1. ## [SOLVED] Linear transform - need a hand

Let T:V->W be a linear transformation with NS(T)={0}. Suppose {u1, u2} is a linearly independent subset of V. Show that {T(u1), T(u2)} is linearly independent.

My attempt:
Suppose {T(u1), T(u2)} is linearly dependent, then there exsists c1, c2 =/ 0 (can't find the "is not equal" symbol, sorry) such that:
c1T(u1) + c2T(u2) = 0
c1u1 + c2u2 = 0 (as T(0)=0 ) **
c1=c2=0, as {u1, u2} are linearly indepedent
Then {T(u1), T(u2)} is also linearly independent as the only solution of c1T(u1) + c2T(u2) = 0 is the trivial solution.
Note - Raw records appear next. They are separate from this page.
Formula & Space group & Method & Remark & Result & measured \\
\hline
AgHg2BS4 & I-42m & an optimally tuned hybrid (PBE-based, with a spin-orbit correction) & - & calculated excess of the least direct gap over the band gap, by the optimally tuned hybrid 0.39 eV & - \\
orthorhombic Sc2Fe2RuAl(111) & Cmcm & r²SCAN & - & surface energy 1.99 J/m2 & - \\
trigonal SrBe2P2 & P-3m1 & HSE06 & - & calculated least direct gap 1.78 eV; calculated band gap with spin-orbit coupling 1.21 eV & - \\
ZB GaAs(331) & - & r²SCAN & may be polar & surface energy 0.98 J/m2 & GaAs (F-43m): surface energy = 0.76 J/m² ((110) face, fracture surface energy) \\
tetragonal MgPtZn2 & I4/mmm & r²SCAN & - & bulk modulus 125 GPa & - \\
tetragonal Zr2N & I4_1/amd & PBEsol & - & formation energy -1.38 eV/atom & - \\
tetragonal ThUO4 & P4/mmm & HSE06 & - & calculated least direct gap 2.79 eV & - \\
orthorhombic CsLa2Ir2Si8 & Cmmm & r²SCAN & - & volume 21.6 Å³/atom & - \\
hexagonal Sc2Co3Si & P6_3/mmc & r²SCAN & - & volume 13.8 Å³/atom & volume = 13.96 Å³/atom (diffraction) \\
trigonal In3W4Se11 & P3 & the study of doping limits (r²SCAN+rVV10, against HSE06's band edges) & - & n-type doping limit below the conduction-band bottom 0.30 eV & - \\
tetragonal Li2CdGeS4 & I-4 & r²SCAN & - & volume 21.5 Å³/atom & Li2CdGeS4 (Pmn21): volume = 21.10 Å³/atom (296 K, diffraction) \\
hexagonal In2Ta3S6 & P-62m & r²SCAN & - & density 6.86 g/cm³; energy above competing phases 10 meV/atom; cohesive energy 5.28 eV/atom; states at Fermi level 0.24 per eV per atom & - \\
SiSF2 & Amm2 & r²SCAN+rVV10 & - & volume 17.5 Å³/atom & - \\
Li2SrO2 & P-3m1 & G0W0@r²SCAN & - & calculated band gap by G0W0 6.94 eV & - \\
trigonal Tl2Sc3Ta8C4S14 & P-3 & r²SCAN & - & density 6.00 g/cm³; energy above competing phases 79 meV/atom; cohesive energy 6.12 eV/atom; states at Fermi level 0.36 per eV per atom & - \\
rhombohedral Sc2MnAl3(20-25) & R-3m & r²SCAN & - & surface energy 1.67 J/m2 & - \\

The part I'm wondering if I've done wrong is at the **. Given NS(T)={0}, instead of having c1u1 + c2u2 = 0, I could have c1u1 + c2u2 = x where x $\in$ V : T(x) = 0 , couldn't I? Then I haven't proved anything at all...

2. Originally Posted by Cloud_pin
Let T:V->W be a linear transformation with NS(T)={0}. Suppose {u1, u2} is a linearly independent subset of V. Show that {T(u1), T(u2)} is linearly independent.

My attempt:
Suppose {T(u1), T(u2)} is linearly dependent, then there exsists c1, c2 =/ 0 (can't find the "is not equal" symbol, sorry) such that:
c1T(u1) + c2T(u2) = 0
c1u1 + c2u2 = 0 (as T(0)=0 ) ** your reasoning here is not correct!
$T(c_1u_1 + c_2u_2)=c_1T(u_1)+c_2T(u_2)=0,$ which means $c_1u_1 + c_2u_2 \in NS(T)=\{0\}.$ thus $c_1u_1 + c_2u_2 = 0.$

3. Originally Posted by NonCommAlg
$T(c_1u_1 + c_2u_2)=c_1T(u_1)+c_2T(u_2)=0,$ which means $c_1u_1 + c_2u_2 \in NS(T)=\{0\}.$ thus $c_1u_1 + c_2u_2 = 0.$
Aaaaah. Thanks oodles!!